Oracle launches two cloud platforms
26 Oct 2015
Launching an aggressive push for its diversified software solutions and integrated cloud platforms, global software major Oracle yesterday revealed a series of moves to take on its main cloud computing rivals Amazon and Microsoft.
Delivering a remarkable speech at the Oracle's OpenWorld 2015 conference, in San Francisco, executive chairman and chief technology officer Larry Ellison announced two cloud platforms offering high security at a time when private data was the risk of being stolen via cyber attacks.

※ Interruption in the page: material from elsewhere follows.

{"formula": "(010)-oriented Rb4MgW3O12 surface", "sg": "P-1", "case": "from the bulk band edges", "xc": "ML-r2SCAN", "valence band maximum below the vacuum level [eV]": 6.28}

Even as the new ''Oracle SCM Cloud'' would offer the first complete supply chain and discrete manufacturing with 100 per cent fusion, the ''E-commerce in the CX Cloud'' platform is being offered as complete, integrated modern suite covering customers' requirements across marketing, sales, service and social responsibility.
''Oracle has committed to make its cloud and data platforms easy, performing, compelling and secure. We will lower the costs down and accelerate your power,'' Ellison announced.
''We are building solutions that will take off your workload and give you a better performance,'' he added.
In another move, Ellison announced a new mobile, consumer-like Cloud UI - a state of the art mobile user interface.
''The Java-based mobile platform will always make you connected and able to work. It is a modern tablet and smartphone-friendly platform and will become the best choice among all other mobile platforms available today,'' Ellison told the packed Moscone Centre in the heart of the city.
Oracle, like all the classic IT vendors, is pushing cloud hard as business customers are increasing switching to cloud, ditching their traditional way of buying software and hardware and renting it from companies like Amazon Web Services and Google, instead.
Ellison noted that the cloud computing marketing was actually 15 years old, founded by NetSuite and Salesforce.com (both companies he helped found) and was hitting a growth phase, even thought it was relatively young.
He added, the biggest cloud companies were $6 billion in terms of their cloud business as against $38 billion to $100 billion, the size of today's biggest tech companies.
However revenue size did not matter as the cloud was already changing the tech landscape, he said.
About 20 per cent of Oracle's customers were buying tech via the cloud instead of the traditional way, he said.